With this perspective in mind, I began visiting the fundamentals and decided to learn a new programming language.
Java came to mind.
In my previous company, a startup, I served as a React intern. The backend was written in Java(Spring). The team members admired Java and continually used it in their careers. Despite that, I was skeptical and unwilling to learn it. I regarded the senior developers, who speak so fondly of Java oldies and unfashionable.
This dismissive attitude prevented me from learning a new language and further making any contributions to the backend.
My reasoning was simple: Java is not as shiny/trendy as Python or Go or Rust. I have no intention of using it in the future, so why bother learning it in the first place?
In my research, I've found that people are avoiding Java like a plague. It's not an enjoyable language to work with; it's dull and verbose, burdened with a copious amount of boilerplate code. This sentiment has spread widely on the internet.
My two-week experience learning Java confirms that you need to write extensive code for straightforward tasks, which indeed feels unnecessary and time-consuming.
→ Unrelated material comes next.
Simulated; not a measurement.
{"formula": "Ca2GaGeN", "space_group": "P2_1/m", "property": "lattice thermal conductivity", "of": {"temperature_K": 600}, "method": {"name": "the phonons' Boltzmann equation with three-phonon, four-phonon and isotope scattering, and wave-like tunnelling between branches, on forces from r²SCAN", "program": "The DFT code, phono3py 4.13 and FourPhonon 1.3, with our own scripts for the force constants", "known_error": "In our test of r²SCAN near 300 K on 7 crystals with such strongly damped phonons, it was typically a factor of 1.4 from the measured value, and mostly too low."}, "notes": ["The crystal is taken as perfectly ordered, and any mixing of its elements on one kind of site, as in a solid solution, would usually lower the conductivity, and greatly if their masses differ widely.", "The conductivity is a mean over directions, for the perfect lattice as it is at 0 K, whether or not that survives to this temperature.", "The force constants were fitted to the forces in 142 randomly displaced supercells, without the long-range forces of Born charges, for which the crystal's gap in r²SCAN is too narrow.", "The strongest bonds set the cubic forces' share, which says little of a loosely held atom.", "The carriers' medians are weighted by the heat that each mode carries, and that of the free path needn't be the product of the other two. These medians follow whichever modes still carry the heat, so more scattering can raise them.", "The carriers' speed along a direction is only its part that way, and the figures that name no direction are of the mean.", "Branches are counted from the lowest at each wavevector.", "The phonons' mesh has 945 wavevectors, and a listed mode's share of the heat is that of all its equivalent wavevectors together. The modes nearest Γ also stand for the longer waves that the mesh misses, so their shares, and those of the lowest frequencies, depend on the mesh.", "Tunnelling between branches is in the conductivity, and is left out of the shares of the heat and of the medians.", "An element's sites are numbered in the order in which the structure lists them.", "Wavevectors q are in the reciprocal axes of the conventional cell."], "caution": "Some of these results are doubtful; see the notes after them.", "structure": {"cell": {"a": 6.644, "b": 3.91, "c": 8.175, "beta": 108.13}, "sites": [["Ca", "2e", 0.1799, 0.25, 0.3725], ["Ca", "2e", 0.1942, 0.25, 0.9673], ["Ga", "2e", 0.5327, 0.25, 0.7516], ["Ge", "2e", 0.6879, 0.25, 0.3017], ["N", "2e", 0.8307, 0.25, 0.8303]], "relaxed_in": "r²SCAN", "starting_structure": "a calculated one, made by putting other elements into a structure from the Materials Project or the Crystallography Open Database and relaxing it with the learned potential PET-OMat"}, "values": {"conductivity_W_per_m_K": 1.8, "conductivity_by_axis_W_per_m_K": {"a": 2.0, "b": 2.3, "c": 1.1}, "principal_conductivities_W_per_m_K": [1.1, 2.1, 2.3], "isotopically_pure_conductivity_W_per_m_K": 1.9, "conductivity_in_100_nm_grains_W_per_m_K": 1.4, "conductivity_by_axis_within_one_100_nm_grain_W_per_m_K": {"a": 1.5, "b": 1.9, "c": 0.82}, "frequency_below_which_heat_is_carried_in_100_nm_grains_cm-1": {"50%": 61, "90%": 144}, "percent_of_heat_by_the_lowest_three_branches_in_100_nm_grains": 70, "lattice_thermal_diffusivity_mm2_per_s": 0.93, "isochoric_heat_capacity_MJ_per_m3_K": 1.99, "heat_carriers": {"median_free_path_nm": 20, "median_speed_km_per_s": 2.9, "median_lifetime_ps": 6.0, "percent_of_heat_capacity_that_carries_half_the_heat": 0.56}, "heat_carriers_along_the_best_direction": {"median_speed_km_per_s": 2.2, "median_lifetime_ps": 3.8, "percent_of_heat_capacity_that_carries_half_the_heat": 0.59}, "heat_carriers_along_the_worst_direction": {"median_speed_km_per_s": 2.0, "median_lifetime_ps": 9.3, "percent_of_heat_capacity_that_carries_half_the_heat": 0.15}, "frequency_below_which_heat_is_carried_cm-1": {"50%": 49, "90%": 120}, "percent_of_heat_by_frequency_cm-1": {"0 to 20": 6, "20 to 40": 32, "40 to 60": 23, "60 to 80": 15, "80 to 100": 10, "100 to 120": 4, "120 to 140": 2, "140 to 160": 1, "160 to 180": 1, "180 to 200": 1, "over 200": 5}, "percent_of_heat_by_branch": {"1": 23, "2": 27, "3": 27, "4": 6, "5": 4, "6": 2, "7 to 30": 11}, "modes_that_carry_the_most_heat": [{"branch": 3, "at": "q = (1/9, 0, 0)", "equivalent_wavevectors": 2, "frequency_cm-1": 34, "speed_km_per_s": 5.7, "lifetime_ps": 21, "percent_of_heat": 3.3}, {"branch": 3, "at": "q = (1/9, 0, −1/7)", "equivalent_wavevectors": 2, "frequency_cm-1": 34, "speed_km_per_s": 5.0, "lifetime_ps": 26, "percent_of_heat": 3.3}, {"branch": 3, "at": "q = (0, 1/15, 0)", "equivalent_wavevectors": 2, "frequency_cm-1": 35, "speed_km_per_s": 6.1, "lifetime_ps": 17, "percent_of_heat": 3.0}, {"branch": 1, "at": "q = (1/9, 0, 0)", "equivalent_wavevectors": 2, "frequency_cm-1": 19, "speed_km_per_s": 3.2, "lifetime_ps": 54, "percent_of_heat": 2.6}, {"branch": 3, "at": "q = (0, 0, 1/7)", "equivalent_wavevectors": 2, "frequency_cm-1": 30, "speed_km_per_s": 5.1, "lifetime_ps": 20, "percent_of_heat": 2.5}, {"branch": 3, "at": "q = (1/9, 1/15, 0)", "equivalent_wavevectors": 4, "frequency_cm-1": 49, "speed_km_per_s": 5.7, "lifetime_ps": 8.8, "percent_of_heat": 2.4}, {"branch": 2, "at": "q = (0, 1/15, 1/7)", "equivalent_wavevectors": 4, "frequency_cm-1": 29, "speed_km_per_s": 3.4, "lifetime_ps": 22, "percent_of_heat": 2.1}, {"branch": 2, "at": "q = (0, 1/15, 0)", "equivalent_wavevectors": 2, "frequency_cm-1": 21, "speed_km_per_s": 3.7, "lifetime_ps": 30, "percent_of_heat": 2.0}], "heat_capacity_weighted_anharmonic_linewidth_percent_of_frequency": 5.2, "cubic_forces_at_classical_thermal_displacements_percent_of_harmonic": 26, "four_phonon_percent_of_heat_carrying_phonons_scattering": 10, "tunnelling_percent_of_conductivity": 13}, "ground_state": {"method": "r²SCAN", "program": "dft", "energy_above_hull_meV_per_atom": 0, "magnetic_order": "none"}, "notes_on_the_results": {"notes": ["The direction of the lowest principal value lies 1° from c.", "The conductivity would be 12% higher without four-phonon scattering, and unchanged in the relaxation-time approximation.", "Our own correction for the longest sound waves, which phono3py's mesh samples poorly, gives 13% of the conductivity.", "The grains' walls are taken to scatter every phonon. The conductivity in grains includes 0.23 W/(m K) of tunnelling, which was calculated again with the walls' scattering added to the modes' widths. The values by axis within one grain include tunnelling.", "Tunnelling isn't calculated again for the mean values without four-phonon scattering and with one isotope of each element, but is held at 0.23 W/(m K).", "By the fitted force constants, the lowest optical mode at Γ is 71 cm⁻¹, with 60% of its kinetic energy on Ga, 21% on Ca (17% on Ca1) and 17% on Ge; and the lowest mode of the waves that double the cell, at q = (0, 0, 1/2), is 47 cm⁻¹, moving the atoms mostly along a, with 41% of its kinetic energy on Ga, 28% on Ge and 26% on Ca (16% on Ca2 and 11% on Ca1). A mode can be low because its atoms are heavy, so these shares needn't show which atom is held most loosely.", "At 600 K its phonons are strongly damped. Heat then also shifts their frequencies, which is left out, and can change the value by a third or more.", "A separate calculation of its harmonic spectrum, by frozen waves, found no imaginary mode at its own wavevectors.", "The remaining notes are on the crystal's structure and ground state.", "In r²SCAN, a gap as narrow as this crystal's is often half the real one, or less."]}, "run_times": {"this_property": ["Drawing of randomly displaced supercells: 2 s on 4 vCPUs (AMD EPYC).", "r²SCAN single point, 146 runs: from 11 s (30 atoms, 36 k-points) to 48 s (50 atoms, 48 k-points) on 16 vCPUs, summing to 58 min.", "phono3py and FourPhonon, phonon Boltzmann transport with three-phonon scattering and randomly sampled four-phonon processes, after a fit of force constants to given forces (10 atoms, 945 three-phonon q-points): 4.8 min on 16 vCPUs (AMD EPYC).", "Together these used 17 vCPU-hours."]}}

The syntax has become both concise and elegant; however, I won't debate its readability in certain cases.
Another reason not learning Java would be that Google called Kotlin—the official language of Android a few years ago. Of course, this might not be relevant if you have no plans to delve into Android development.
And still, Java is everywhere.
There are a lot of job openings out there, and significant portion of enterprises hanging on Java. Major players in the tech industry utilizes Java. And it is extensively used in computer science academia.
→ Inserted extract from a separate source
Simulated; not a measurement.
{"material": "amorphous Y₁O₁.₀₉N₀.₂₇ on 4H-SiC", "family": "amorphous insulators on GaN and silicon carbide", "design": {"channel": "4H-SiC", "host": "Y", "guest": null, "share": 0.3, "nitrogen": 0.2}, "what": "one periodic stack of amorphous Y₁O₁.₀₉N₀.₂₇ and 4H-SiC(0001), with two interfaces", "formula": "Y39C120H24N13O51Si120", "method": "Quenched from the melt with the learned potential PET-MAD, and partly relaxed in r²SCAN with the channel's inner planes held. The barriers use this stack's line-up, HSE06 edges for the channel, and dielectric-dependent PBE0 edges for the vibrating glass. The channel is two mirrored halves, whose backs are capped with hydrogen and face each other across a gap.", "check_against_measurements": {"summary": "Barriers for holes were compared with 18 photoemission values from three groups, mostly of simple oxides on GaN. A change of insulator within one group's values was 0.63 eV off, against 1.03 eV for predicting no change, but among the metal oxides alone it was hardly better than predicting no change. Barriers for electrons failed the same check (1.6 eV off, no better than no change), and oxynitrides, the interface's own dipole and the other properties are unchecked.", "properties": {"barrier for holes": {"bar": "missed, with an error in a change of 0.63 eV, where 0.5 was allowed and predicting no change gives 1.03", "least_change_taken_as_resolved": "0.65 eV"}}, "failed": {"barrier for electrons": "an error in a change of 1.63 eV, against a bar of 0.50 and 1.60 for predicting no change"}}, "known_limit": "Against 12 measured cases on GaN and SiC, ten of this method's conduction edges were within about 0.8 eV, as often high as low. MgO's was about 3 eV too low, and that of an oxide of Al and Ti 1.5 eV too high. So a change in the barrier for electrons between insulators was no better than predicting none.", "caveats": ["By our own rule, a cell is partly crystallised if its cations' strongest Bragg peak is over half a perfect crystal's. Glassy ones have 0.15 to 0.4 of it, and some lie between.", "The hybrid's gaps of these glasses can miss those of real films by about 2 eV either way. Silica's is 9.9 eV against a measured 8.9 (Afanas'ev and Stesmans, 2000), and MgO's barriers on GaN are 2.3 eV for holes and 0.1 for electrons, against a measured 1.2 and 2.8 (Supardan and colleagues, 2019)."], "quench_ps": 13.8, "partly_crystallised": false, "strongest_bragg_peak_of_the_cations": 0.317, "barriers_ev": {"electrons": 0.598, "holes": 0.065}, "r2scan_gap_at_one_k_point_ev": 0.473, "largest_force_left_ev_angstrom": 0.027, "structure_from_learned_potential": {"lattice_angstrom": [[9.228, 5.328, 0.0], [-9.228, 5.328, 0.0], [0.0, 0.0, 47.114]], "sites_fractional": [["Si", 0.0029, 0.5032, 0.5815], ["Si", 0.1683, 0.8456, 0.5808], ["Si", 0.9914, 0.9994, 0.5817], ["Si", 0.1712, 0.3349, 0.5811], ["Si", 0.3267, 0.6663, 0.5817], ["Si", 0.3328, 0.1688, 0.5813], ["Si", 0.5073, 0.5115, 0.5838], ["Si", 0.6676, 0.8356, 0.5811], ["Si", 0.5036, 0.9946, 0.5815], ["Si", 0.6544, 0.3255, 0.5811], ["Si", 0.8381, 0.6635, 0.582], ["Si", 0.838, 0.1828, 0.5853], ["C", 0.1644, 0.6733, 0.5684], ["C", 0.3393, 0.0049, 0.5685], ["C", 0.1635, 0.164, 0.5687], ["C", 0.3358, 0.5036, 0.569], ["C", 0.4976, 0.8281, 0.568], ["C", 0.4963, 0.3383, 0.5685], ["C", 0.6738, 0.6711, 0.5687], ["C", 0.831, 0.0082, 0.5693], ["C", 0.6668, 0.1661, 0.5689], ["C", 0.83, 0.4938, 0.5691], ["C", 0.9978, 0.8356, 0.5684], ["C", 0.0053, 0.3384, 0.5689], ["Si", 0.1662, 0.6678, 0.5282], ["Si", 0.3348, 0.001, 0.5282], ["Si", 0.1659,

If you know Java, you will get hired.
It is not going anywhere anytime soon, that is for sure.
Ultimately languages are languages. A new language has its appeal with playful syntax, stylish cool logo, and fresh features, but its true worth unfolds with time.
Although Java may not have the allure of novelty, it remains a well-tested, reliable language. If it has stayed relevant over the years, there must be good reasons to spend time learning it.
I was hesitant to learn Java because I feared stepping into unfamiliar, scorned territory. However, after two weeks of working with it, I discovered the learning process was fruitful. It's easier since you have prior knowledge, yet it's also new, introducing unknown elements. There are plenty of surprises along the way.
If something makes you uncomfortable, the optimal strategy for the longer run is to confront what induces discomfort.
So, I figured I must learn JAVA.
While I've begun learning Java, I can’t guarantee I'll develop a fondness for it as my previous colleagues did. Additionally, Java might not be my primary choice for projects. Nonetheless, I've committed to understand what this language has to offer and how it operates and learn its way of composing programs.
This post was meant as my reflection on what I believe is a good way of growing as a developer. Learning and exploring a new language is a part of the process. The core idea behind learning a new language is becoming more adaptable and expanding your worldview. The question of whether you should learn Java, or if you should master every language, remains irrelevant here. Reflecting on this post after a week, I feel that I did not succeed in effectively conveying my point.
Thanks for all the thoughtful responses. Much appreciated.